Photo Gallery

Niki de Saint Phalle. Vanitas

Menu di livello

Dal 05/10/2019 al 12/01/2020

Opening: 5 October at 4.30 pm
Organaizer: Comune di Ravenna, MAR Museo d'Arte della città di Ravenna
Entrance MAR: 9€, concession 7€
Opening Hours: Tuesday- Saturday 9 am - 6 pm,  Sunday 11 am - 7 pm -Closed on Monday - Last admission one hour before closing time

Vanitas is the title of the project that displays a large mosaic sculpture depicting a skull, made by Niki de Saint Phalle in 1988 with mirrored glass tiles and palladium leaf while she was working on the sculptures for the Tarot Garden in Garavicchio, Tuscany. The Tarot Garden is an esoteric sculpture garden and a unique artistic project. It was opened to the public in 1998, almost twenty years after the artist began this completely self-financed work, and exhibits twenty-two enormous sculptures in steel and concrete, decorated entirely with mosaics of
mirrors, glass and ceramics and dedicated to the tarot symbols. Niki de Saint Phalle was a highly educated and non-conformist figure and an exponent of Nouveau Réalisme. She dedicated most of her artistic research to the female figure, contrasting stereotypes about gender differences and affirming creative freedom through painting, sculpture and cinema.
In the work exhibited at MAR, Tête de Mort I, Niki de Saint Phalle debases the drama of death through the sculpture’s large size and, ironically, affirms how the end is surpassed by the continuity of life.

§ **Activity**
Check the three statements below against the text on the Niki de Saint Phalle exhibition. For each, answer yes or no according to whether it agrees with the text, and quote the words that decide it.
1. The skull sculpture was made in 1998.
2. The Tarot Garden exhibits twenty-two enormous sculptures.
3. Concession entrance to MAR costs 7€.

§ **Given records**
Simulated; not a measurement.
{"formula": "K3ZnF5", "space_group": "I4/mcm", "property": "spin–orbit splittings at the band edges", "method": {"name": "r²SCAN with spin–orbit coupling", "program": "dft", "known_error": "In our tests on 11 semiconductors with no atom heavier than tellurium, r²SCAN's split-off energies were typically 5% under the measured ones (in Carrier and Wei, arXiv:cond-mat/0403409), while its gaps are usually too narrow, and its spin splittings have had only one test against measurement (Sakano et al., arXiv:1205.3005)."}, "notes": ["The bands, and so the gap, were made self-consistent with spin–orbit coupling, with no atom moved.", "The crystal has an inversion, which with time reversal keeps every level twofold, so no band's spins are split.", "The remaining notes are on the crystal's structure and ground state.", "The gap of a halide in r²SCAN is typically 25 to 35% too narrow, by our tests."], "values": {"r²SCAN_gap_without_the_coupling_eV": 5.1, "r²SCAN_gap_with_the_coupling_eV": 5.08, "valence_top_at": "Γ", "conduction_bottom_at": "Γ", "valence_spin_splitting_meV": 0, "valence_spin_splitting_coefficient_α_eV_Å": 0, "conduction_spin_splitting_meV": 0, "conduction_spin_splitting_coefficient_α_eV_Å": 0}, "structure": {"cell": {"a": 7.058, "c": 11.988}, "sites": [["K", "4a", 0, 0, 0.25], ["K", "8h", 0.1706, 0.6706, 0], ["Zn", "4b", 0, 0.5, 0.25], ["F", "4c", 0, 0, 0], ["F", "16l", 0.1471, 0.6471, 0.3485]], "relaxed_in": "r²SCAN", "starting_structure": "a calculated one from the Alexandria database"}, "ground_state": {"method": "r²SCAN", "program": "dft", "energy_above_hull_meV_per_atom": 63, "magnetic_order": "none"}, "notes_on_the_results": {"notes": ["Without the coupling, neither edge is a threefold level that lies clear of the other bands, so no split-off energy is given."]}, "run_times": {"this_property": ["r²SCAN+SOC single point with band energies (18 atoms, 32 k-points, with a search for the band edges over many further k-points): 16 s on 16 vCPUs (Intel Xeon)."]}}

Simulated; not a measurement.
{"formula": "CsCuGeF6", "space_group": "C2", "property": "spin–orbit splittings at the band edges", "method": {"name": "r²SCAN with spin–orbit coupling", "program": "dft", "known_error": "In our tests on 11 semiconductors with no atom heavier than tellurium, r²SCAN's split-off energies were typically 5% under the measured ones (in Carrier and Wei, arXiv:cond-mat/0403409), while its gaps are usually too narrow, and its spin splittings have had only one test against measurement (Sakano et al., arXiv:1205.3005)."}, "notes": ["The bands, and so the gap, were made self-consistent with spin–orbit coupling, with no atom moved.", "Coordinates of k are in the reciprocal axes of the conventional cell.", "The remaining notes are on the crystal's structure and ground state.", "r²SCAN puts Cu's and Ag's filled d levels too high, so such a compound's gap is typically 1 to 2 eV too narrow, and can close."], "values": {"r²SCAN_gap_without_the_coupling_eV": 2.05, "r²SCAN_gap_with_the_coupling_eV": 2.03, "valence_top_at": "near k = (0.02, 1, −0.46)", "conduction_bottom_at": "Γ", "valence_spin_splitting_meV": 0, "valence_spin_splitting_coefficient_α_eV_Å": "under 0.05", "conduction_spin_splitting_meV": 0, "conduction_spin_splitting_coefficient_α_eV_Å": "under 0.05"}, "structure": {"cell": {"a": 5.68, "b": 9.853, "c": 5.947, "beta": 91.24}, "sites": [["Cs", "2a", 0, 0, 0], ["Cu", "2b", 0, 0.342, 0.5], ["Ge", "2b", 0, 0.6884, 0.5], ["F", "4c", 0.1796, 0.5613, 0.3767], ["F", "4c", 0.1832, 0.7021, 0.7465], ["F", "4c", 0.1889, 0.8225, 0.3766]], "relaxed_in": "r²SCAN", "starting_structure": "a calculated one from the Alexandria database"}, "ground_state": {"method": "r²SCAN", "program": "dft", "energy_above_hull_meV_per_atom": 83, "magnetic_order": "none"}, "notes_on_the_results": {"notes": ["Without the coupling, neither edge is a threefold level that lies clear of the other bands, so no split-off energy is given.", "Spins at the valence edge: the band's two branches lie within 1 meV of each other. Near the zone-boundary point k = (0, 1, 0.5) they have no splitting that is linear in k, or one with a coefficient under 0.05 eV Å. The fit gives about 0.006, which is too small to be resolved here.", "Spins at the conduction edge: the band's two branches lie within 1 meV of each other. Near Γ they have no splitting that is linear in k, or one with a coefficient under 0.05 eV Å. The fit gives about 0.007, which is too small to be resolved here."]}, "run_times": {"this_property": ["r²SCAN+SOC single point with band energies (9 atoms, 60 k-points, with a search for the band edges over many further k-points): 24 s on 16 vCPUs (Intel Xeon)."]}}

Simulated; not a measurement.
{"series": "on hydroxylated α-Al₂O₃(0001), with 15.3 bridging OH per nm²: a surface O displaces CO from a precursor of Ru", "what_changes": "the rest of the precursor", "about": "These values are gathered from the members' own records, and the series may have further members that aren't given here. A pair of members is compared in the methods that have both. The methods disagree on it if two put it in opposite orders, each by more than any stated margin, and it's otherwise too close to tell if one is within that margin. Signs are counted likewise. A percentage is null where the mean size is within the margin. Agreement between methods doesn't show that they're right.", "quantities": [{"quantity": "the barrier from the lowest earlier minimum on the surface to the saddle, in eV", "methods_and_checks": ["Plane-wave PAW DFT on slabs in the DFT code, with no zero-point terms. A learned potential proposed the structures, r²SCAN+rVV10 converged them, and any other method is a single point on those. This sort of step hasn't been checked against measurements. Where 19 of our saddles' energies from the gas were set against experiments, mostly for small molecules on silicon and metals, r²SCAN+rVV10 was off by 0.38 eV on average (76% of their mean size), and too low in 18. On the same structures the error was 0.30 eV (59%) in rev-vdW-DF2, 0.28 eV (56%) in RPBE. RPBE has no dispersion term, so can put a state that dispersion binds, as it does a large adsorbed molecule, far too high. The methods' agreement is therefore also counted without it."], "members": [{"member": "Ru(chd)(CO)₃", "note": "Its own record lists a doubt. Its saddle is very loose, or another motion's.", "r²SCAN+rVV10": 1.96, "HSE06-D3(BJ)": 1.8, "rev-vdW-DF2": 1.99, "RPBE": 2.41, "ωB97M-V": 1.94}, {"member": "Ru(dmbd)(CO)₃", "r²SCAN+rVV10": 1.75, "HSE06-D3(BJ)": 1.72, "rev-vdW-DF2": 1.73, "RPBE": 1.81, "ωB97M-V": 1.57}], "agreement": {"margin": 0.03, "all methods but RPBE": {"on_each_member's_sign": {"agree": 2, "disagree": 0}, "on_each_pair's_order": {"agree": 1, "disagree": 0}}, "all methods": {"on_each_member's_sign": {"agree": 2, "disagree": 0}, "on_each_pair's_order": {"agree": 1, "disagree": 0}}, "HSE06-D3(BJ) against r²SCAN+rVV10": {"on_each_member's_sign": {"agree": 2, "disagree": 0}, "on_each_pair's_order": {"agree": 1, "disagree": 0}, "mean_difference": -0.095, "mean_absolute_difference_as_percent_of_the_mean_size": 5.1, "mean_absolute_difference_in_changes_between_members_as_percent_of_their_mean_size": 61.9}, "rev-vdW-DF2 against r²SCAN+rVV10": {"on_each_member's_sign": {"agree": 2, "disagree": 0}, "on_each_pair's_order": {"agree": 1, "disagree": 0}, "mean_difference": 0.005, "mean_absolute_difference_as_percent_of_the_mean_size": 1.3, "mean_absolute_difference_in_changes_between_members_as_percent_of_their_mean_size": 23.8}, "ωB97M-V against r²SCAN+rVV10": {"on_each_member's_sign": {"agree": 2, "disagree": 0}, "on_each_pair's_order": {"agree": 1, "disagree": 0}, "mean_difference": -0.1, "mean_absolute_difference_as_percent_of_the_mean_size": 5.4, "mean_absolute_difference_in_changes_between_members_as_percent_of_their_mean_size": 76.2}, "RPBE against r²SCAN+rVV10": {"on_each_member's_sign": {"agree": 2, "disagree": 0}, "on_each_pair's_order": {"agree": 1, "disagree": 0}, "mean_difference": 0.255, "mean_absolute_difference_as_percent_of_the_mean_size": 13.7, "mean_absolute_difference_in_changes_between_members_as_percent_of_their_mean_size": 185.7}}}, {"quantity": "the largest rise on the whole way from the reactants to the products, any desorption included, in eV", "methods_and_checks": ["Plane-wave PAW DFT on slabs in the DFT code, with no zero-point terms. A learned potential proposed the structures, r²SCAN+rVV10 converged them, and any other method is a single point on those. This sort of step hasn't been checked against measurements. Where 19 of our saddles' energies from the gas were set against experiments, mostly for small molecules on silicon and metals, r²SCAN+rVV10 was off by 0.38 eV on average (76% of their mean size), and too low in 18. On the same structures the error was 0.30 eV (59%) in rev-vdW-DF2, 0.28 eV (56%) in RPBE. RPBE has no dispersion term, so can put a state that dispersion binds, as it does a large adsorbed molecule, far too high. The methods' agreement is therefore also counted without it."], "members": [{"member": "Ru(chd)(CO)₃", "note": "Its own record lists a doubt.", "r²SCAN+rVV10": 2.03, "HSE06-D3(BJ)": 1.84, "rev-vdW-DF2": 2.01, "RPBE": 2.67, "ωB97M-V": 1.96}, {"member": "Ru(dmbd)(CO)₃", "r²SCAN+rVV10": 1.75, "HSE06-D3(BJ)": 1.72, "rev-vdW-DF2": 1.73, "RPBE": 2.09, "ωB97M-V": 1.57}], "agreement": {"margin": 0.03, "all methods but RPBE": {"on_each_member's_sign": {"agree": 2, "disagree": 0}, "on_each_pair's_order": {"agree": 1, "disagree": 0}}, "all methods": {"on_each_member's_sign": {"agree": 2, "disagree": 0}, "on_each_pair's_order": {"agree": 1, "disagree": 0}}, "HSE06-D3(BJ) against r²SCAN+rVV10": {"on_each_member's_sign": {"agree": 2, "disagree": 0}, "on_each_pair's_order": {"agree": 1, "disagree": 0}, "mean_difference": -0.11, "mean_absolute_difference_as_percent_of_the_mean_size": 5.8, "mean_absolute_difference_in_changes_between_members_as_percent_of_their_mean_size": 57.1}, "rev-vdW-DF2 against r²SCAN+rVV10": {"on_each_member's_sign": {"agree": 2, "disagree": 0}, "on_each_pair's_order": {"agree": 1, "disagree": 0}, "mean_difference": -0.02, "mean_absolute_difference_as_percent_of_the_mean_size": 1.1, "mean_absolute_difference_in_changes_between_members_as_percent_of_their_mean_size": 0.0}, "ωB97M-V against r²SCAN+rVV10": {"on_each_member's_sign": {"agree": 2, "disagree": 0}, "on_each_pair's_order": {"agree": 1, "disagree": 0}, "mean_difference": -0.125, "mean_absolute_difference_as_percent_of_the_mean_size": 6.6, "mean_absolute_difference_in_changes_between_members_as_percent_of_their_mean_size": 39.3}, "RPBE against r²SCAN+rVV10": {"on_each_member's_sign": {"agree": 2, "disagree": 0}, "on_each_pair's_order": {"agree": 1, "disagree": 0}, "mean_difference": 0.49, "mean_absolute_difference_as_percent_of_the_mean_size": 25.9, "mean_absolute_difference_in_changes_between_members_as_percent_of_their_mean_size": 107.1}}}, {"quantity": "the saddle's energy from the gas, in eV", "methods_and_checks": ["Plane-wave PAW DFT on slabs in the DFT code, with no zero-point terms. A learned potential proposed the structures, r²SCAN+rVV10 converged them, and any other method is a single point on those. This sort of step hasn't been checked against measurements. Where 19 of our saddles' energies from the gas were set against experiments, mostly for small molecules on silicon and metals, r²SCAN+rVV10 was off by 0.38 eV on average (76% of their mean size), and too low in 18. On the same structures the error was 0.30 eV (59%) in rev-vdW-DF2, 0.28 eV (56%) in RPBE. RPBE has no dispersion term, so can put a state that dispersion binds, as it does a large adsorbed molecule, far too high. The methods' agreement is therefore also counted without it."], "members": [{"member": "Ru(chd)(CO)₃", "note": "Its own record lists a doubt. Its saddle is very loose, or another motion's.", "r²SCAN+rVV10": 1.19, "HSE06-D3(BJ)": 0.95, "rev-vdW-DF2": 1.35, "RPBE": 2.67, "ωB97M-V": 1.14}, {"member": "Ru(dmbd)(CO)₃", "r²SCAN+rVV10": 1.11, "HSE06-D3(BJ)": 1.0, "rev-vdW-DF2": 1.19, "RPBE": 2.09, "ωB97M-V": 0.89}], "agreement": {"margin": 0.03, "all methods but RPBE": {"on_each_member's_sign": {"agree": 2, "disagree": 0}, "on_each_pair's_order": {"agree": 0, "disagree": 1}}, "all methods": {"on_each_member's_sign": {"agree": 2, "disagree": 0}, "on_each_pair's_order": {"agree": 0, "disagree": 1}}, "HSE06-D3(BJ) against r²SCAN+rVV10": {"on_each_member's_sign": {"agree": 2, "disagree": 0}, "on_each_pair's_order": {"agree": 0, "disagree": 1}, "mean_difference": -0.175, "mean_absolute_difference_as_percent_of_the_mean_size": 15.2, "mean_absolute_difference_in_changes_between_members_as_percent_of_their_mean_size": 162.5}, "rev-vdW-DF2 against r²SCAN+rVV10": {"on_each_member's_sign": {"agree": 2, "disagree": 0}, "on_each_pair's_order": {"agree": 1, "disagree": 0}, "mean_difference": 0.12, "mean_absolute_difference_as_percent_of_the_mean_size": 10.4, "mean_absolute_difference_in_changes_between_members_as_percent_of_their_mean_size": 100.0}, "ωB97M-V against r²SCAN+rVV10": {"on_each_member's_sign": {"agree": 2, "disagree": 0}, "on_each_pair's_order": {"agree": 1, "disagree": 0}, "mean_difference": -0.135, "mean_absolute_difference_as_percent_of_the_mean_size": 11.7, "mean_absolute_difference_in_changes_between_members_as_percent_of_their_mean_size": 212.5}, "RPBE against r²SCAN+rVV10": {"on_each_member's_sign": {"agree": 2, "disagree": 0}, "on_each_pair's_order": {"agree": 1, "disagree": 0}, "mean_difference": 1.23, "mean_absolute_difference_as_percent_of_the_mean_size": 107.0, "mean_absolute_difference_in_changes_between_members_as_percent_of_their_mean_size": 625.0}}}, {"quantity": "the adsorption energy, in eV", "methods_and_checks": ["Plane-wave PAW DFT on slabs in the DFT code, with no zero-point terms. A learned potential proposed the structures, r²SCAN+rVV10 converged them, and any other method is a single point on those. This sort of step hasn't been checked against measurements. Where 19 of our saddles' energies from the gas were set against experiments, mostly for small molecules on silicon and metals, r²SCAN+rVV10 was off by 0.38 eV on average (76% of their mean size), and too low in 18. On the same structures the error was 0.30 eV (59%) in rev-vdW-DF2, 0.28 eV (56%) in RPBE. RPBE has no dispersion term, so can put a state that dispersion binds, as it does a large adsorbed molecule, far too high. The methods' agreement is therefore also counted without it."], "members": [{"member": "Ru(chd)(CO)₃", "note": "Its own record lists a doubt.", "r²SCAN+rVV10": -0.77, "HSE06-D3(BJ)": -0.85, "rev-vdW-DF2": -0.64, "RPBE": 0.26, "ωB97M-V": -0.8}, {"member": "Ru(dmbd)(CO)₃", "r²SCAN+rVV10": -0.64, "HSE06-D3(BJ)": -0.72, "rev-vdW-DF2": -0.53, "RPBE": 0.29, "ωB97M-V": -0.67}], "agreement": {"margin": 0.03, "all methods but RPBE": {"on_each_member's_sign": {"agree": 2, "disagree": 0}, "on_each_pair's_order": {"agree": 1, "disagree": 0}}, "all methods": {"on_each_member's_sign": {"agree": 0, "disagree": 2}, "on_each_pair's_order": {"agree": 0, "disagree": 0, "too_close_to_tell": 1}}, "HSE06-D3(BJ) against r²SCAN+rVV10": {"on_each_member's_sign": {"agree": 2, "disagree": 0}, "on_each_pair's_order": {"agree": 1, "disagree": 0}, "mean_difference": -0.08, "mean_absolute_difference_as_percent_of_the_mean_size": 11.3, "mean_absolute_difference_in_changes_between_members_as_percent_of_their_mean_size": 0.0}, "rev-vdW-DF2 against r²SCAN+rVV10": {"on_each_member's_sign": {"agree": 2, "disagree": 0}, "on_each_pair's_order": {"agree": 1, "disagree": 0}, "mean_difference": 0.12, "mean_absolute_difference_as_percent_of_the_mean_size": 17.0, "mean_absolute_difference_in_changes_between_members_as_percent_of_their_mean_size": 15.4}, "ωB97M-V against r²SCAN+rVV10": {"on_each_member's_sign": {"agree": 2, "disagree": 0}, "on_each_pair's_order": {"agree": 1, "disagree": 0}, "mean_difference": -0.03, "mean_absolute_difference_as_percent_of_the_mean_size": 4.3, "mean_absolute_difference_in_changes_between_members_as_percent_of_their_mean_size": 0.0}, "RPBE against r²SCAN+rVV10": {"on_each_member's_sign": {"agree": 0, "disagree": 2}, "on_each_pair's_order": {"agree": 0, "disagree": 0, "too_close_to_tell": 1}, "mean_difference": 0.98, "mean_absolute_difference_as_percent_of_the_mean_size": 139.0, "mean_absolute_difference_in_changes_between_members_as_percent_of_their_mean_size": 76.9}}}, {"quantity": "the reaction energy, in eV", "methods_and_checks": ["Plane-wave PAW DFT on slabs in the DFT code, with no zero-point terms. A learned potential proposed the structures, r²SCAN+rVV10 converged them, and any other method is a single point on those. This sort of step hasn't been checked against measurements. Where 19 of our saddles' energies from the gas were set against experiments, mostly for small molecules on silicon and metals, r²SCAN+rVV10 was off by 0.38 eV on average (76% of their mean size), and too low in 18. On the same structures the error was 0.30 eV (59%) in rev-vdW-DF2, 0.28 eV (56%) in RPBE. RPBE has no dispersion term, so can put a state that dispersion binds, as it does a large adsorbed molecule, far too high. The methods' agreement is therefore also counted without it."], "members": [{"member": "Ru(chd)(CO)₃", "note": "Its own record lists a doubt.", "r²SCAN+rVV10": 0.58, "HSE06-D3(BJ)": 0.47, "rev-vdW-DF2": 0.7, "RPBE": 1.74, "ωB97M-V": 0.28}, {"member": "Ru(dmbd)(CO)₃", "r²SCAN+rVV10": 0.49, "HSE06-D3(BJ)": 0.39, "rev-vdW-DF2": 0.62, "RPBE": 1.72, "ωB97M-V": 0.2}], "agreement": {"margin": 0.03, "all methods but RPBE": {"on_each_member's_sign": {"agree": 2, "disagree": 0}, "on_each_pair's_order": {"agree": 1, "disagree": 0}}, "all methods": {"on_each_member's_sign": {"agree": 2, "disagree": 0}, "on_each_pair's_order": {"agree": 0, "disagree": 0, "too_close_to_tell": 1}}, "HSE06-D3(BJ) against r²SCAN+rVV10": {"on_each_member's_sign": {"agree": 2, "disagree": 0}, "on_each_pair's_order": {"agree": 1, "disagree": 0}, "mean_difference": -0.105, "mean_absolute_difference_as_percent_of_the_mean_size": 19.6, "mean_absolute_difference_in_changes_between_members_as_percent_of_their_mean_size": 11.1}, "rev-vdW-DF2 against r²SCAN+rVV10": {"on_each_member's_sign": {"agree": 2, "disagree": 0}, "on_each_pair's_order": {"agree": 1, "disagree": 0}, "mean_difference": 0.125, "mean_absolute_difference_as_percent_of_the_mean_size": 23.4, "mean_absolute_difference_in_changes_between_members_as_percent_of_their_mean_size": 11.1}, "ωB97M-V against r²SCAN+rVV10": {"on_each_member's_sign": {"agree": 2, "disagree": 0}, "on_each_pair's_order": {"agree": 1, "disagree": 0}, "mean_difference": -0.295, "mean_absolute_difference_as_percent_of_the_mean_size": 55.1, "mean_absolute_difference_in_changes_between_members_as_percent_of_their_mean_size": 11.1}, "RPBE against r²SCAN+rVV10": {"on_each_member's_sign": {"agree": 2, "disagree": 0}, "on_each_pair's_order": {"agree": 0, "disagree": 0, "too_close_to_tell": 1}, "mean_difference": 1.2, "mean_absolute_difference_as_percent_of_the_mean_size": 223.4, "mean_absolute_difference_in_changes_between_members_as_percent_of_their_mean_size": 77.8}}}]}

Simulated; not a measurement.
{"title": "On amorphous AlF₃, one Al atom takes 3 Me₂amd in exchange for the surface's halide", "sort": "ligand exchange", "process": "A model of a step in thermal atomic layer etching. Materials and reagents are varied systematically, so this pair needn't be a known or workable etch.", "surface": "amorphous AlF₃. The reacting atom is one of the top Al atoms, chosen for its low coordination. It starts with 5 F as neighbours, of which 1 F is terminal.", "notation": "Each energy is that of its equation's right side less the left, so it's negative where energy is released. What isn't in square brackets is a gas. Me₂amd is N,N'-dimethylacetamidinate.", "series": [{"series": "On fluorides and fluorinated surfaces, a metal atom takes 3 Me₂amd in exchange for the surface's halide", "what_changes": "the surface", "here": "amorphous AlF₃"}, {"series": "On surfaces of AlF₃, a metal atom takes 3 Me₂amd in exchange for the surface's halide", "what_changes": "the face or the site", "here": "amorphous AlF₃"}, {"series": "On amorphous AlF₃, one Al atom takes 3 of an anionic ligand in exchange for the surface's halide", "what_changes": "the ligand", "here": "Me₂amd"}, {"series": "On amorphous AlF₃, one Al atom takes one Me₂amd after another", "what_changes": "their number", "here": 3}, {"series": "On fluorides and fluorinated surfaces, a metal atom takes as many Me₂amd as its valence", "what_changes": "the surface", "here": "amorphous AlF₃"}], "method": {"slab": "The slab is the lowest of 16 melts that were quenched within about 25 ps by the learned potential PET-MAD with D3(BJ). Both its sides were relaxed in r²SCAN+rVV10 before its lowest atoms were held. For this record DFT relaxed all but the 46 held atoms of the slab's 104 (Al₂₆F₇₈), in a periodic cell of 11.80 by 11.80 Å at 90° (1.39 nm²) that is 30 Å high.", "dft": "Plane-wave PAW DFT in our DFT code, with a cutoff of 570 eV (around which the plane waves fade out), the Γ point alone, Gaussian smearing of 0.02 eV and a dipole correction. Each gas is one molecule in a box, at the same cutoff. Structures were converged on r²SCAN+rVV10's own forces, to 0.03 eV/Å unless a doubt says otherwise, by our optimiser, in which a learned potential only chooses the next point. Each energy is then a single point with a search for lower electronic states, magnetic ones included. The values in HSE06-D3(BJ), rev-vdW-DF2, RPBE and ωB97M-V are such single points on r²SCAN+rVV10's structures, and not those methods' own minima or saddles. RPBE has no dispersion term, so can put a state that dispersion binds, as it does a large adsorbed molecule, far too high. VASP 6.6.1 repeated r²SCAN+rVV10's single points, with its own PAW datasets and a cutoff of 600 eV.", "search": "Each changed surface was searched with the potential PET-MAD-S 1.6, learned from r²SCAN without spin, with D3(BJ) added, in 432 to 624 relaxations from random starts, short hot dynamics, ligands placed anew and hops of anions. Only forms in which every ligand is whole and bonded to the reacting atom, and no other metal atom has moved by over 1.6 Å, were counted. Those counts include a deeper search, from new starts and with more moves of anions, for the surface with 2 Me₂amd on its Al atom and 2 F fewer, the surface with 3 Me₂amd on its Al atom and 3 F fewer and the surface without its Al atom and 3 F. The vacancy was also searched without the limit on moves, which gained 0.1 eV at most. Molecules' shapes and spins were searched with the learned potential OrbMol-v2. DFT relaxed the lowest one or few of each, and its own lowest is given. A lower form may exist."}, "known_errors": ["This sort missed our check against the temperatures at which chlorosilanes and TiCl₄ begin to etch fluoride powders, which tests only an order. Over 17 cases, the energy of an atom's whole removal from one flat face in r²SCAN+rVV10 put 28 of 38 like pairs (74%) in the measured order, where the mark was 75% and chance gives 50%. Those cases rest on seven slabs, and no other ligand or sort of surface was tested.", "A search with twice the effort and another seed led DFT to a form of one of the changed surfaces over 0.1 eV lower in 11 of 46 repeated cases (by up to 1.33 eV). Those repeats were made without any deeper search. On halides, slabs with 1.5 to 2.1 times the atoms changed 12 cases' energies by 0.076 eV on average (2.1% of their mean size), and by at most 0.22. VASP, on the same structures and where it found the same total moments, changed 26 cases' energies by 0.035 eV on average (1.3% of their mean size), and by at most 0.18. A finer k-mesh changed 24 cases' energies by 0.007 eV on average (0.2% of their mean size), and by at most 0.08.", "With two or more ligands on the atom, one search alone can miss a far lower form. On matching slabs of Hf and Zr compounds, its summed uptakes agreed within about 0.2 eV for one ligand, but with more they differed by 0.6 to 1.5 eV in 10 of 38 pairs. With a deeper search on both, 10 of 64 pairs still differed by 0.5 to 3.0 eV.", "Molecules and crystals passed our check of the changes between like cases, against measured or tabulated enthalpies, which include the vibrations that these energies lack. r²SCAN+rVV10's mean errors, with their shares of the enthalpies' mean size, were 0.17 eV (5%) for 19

§ **Expected answer**
1. No: "made by Niki de Saint Phalle in 1988"
2. Yes: "exhibits twenty-two enormous sculptures in steel and concrete"
3. Yes: "Entrance MAR: 9€, concession 7€"